This week we finally got the pipeline completed and all photos in the 55 archives have been illumed, montaged and had their features extracted. Now we are ready to analyse the performance of the different clustering algorithms. We also submitted a WIP pull request to microscopium_scripts for the scripts which takes raw images and produces the CSV required for Bokeh.

Racing Scripts

Upon initially running the feature extraction, it took roughly 90 seconds per image. With 2760 images, this was about 60 hours of processing. We started the script on Wednesday at 11:30am and it ended on Friday at ~9:30pm, so it did indeed take 60 hours to process. While this feature extraction was running we performed feature extraction with a sample size of 100. This essentially means that 100 pixels at a time are sampled for percentile features, as opposed to an individual pixel. This sped up the process dramatically and took 533 minutes (just shy of 9 hours). This is a massive increase in performance, so it'll be interesting to see the effect it has on the embeddings. If the difference is negligible, then this is a great way to speed up computation and make microscopium more usable overall.

Illum Troubles

We noticed after montaging the images that some of them had clearly visible "seams" at the quadrant edges as a result of the illumination being overzealous.
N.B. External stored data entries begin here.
{"compound": "Sr2Ga3", "space_group": "C2/c", "system": "Al substituting for Ga (site 3 of 3), 1 in 18", "method": "HSE12s", "DOS within ~0.4 eV of E_F [states/eV per atom]": 0.489}
{"compound": "Hf4CoP", "space_group": "P4/mcc", "system": "(101)-oriented surface, 4.0 Å film", "method": "r2SCAN", "DOS within ~0.2 eV of E_F [states/eV per atom]": 0.831}
{"compound": "Na2AgPbCl6", "space_group": "R3", "system": "Mg_Na (site 1 of 2), 1 in 8", "method": "r2SCAN", "DOS within ~0.4 eV of E_F [states/eV per atom]": 0.315}
{"compound": "Si4CGe3", "space_group": "P3m1", "system": "(11-20)-oriented surface, 7.4 Å film", "method": "r2SCAN+rVV10", "remark": "doubtful: it includes the strain energy of another functional's geometry", "E_surf [J/m^2]": 0.80}
{"compound": "WMo3P6As2", "space_group": "Cm", "system": "neutral W-on-As antisite (next to 3 Mo and 1 P), 36-atom cell", "method": "r2SCAN+SOC", "DOS within ~0.4 eV of E_F [states/eV per atom]": 0.242}
{"compound": "Pt8Ag", "space_group": "P-31m", "system": "(0001)-oriented surface, 13.6 Å film", "method": "MS1", "remark": "doubtful", "DOS within ~0.2 eV of E_F [states/eV per atom]": 1.527}
{"compound": "SrSc2In3", "space_group": "P4/mmm", "system": "Cd_In (14-fold site), 1 in 12", "method": "PBEsol", "DOS within ~0.4 eV of E_F [states/eV per atom]": 0.704}
{"compound": "SiGe", "space_group": "Amm2", "system": "Sb_Si (next to 3 Ge and 1 Si), under +1.5% of biaxial strain in the (10-10) plane, 6.25% Sb", "method": "PBEsol", "cell parameter a [Å]": 13.06, "unit-cell parameter b [Å]": 3.981, "c [Å]": 6.793, "mean distance between the dopant and its 4 nearest neighbours [Å]": 2.612, "relative change in volume per atom [%]": 0.720}
{"compound": "Sn4GeTe5", "space_group": "R-3m", "system": "(11-20)-oriented surface, 8.8 Å film", "method": "HSE06", "valence band maximum below the vacuum level [eV]": 4.57}
{"compound": "Ga4Al4ON7", "space_group": "Cm", "system": "close pair", "method": "optB88-vdW", "remark": "doubtful: it includes the strain energy of another functional's geometry", "pair interaction energy (negative = attractive) [eV]": 0.457}
{"compound": "NiSeS", "space_group": "P213", "system": "(001)-oriented surface, 14.2 Å film", "method": "HSE06", "electron work function [eV]": 4.84}
{"compound": "Pb3CdSSe3", "space_group": "P1", "system": "neutral Cd-on-Pb antisite (site 1 of 3), 32-atom cell", "method": "HSE06", "calculated largest spacing between adjacent energy levels near the Fermi level [eV]": 1.432, "calculated occupied-unoccupied gap [eV]": 1.432}
{"compound": "HfSnO4", "space_group": "Pmn21", "system": "N substituting for O (next to 2 Hf and 1 Sn), 12.5% N", "method": "r2SCAN", "cell parameter a [Å]": 3.231, "unit-cell parameter b [Å]": 9.629, "c [Å]": 4.812, "mean distance between the dopant and its 3 nearest neighbours [Å]": 2.151, "relative change in volume per atom [%]": 1.582}
{"compound": "LaYAgZn", "space_group": "P4mm", "system": "(110)-oriented surface, 5.1 Å film", "method": "r2SCAN+SOC", "electron work function [eV]": 2.98}
{"compound": "SrPdAs", "space_group": "P63/mmc", "system": "(11-20) surface, 8.5 Å film", "method": "BLYP", "electron work function [eV]": 3.47}
{"compound": "Li5AgO4", "space_group": "C2/m", "method": "N12-SX", "calculated band gap E_g [eV]": 3.36}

This was hypothesised by Juan to be a small proportion of the images, and still better than the majority of images lifted off microscopes. It will be interesting to note whether these "seams" are identified as "features" by the algorithms and lead to them being clustered together. If that is the case, then this is definitely a drawback to microscopium's usability.

Scaling

Genevieve pointed out this week that our features were not normalised before dimension reduction. This is definitely likely to skew our results as the ranges of the different features are not equal. We will therefore use a standard scaler (literally, StandardScaler in Scikit Learn's preprocessing library) to standardise the features to zero mean and unit variance. Luckily this occurs after feature extraction, so we're not 60 hours behind again. Scaling will be the final step before clustering is used to assess microscopium's ability to cluster compounds and moa's.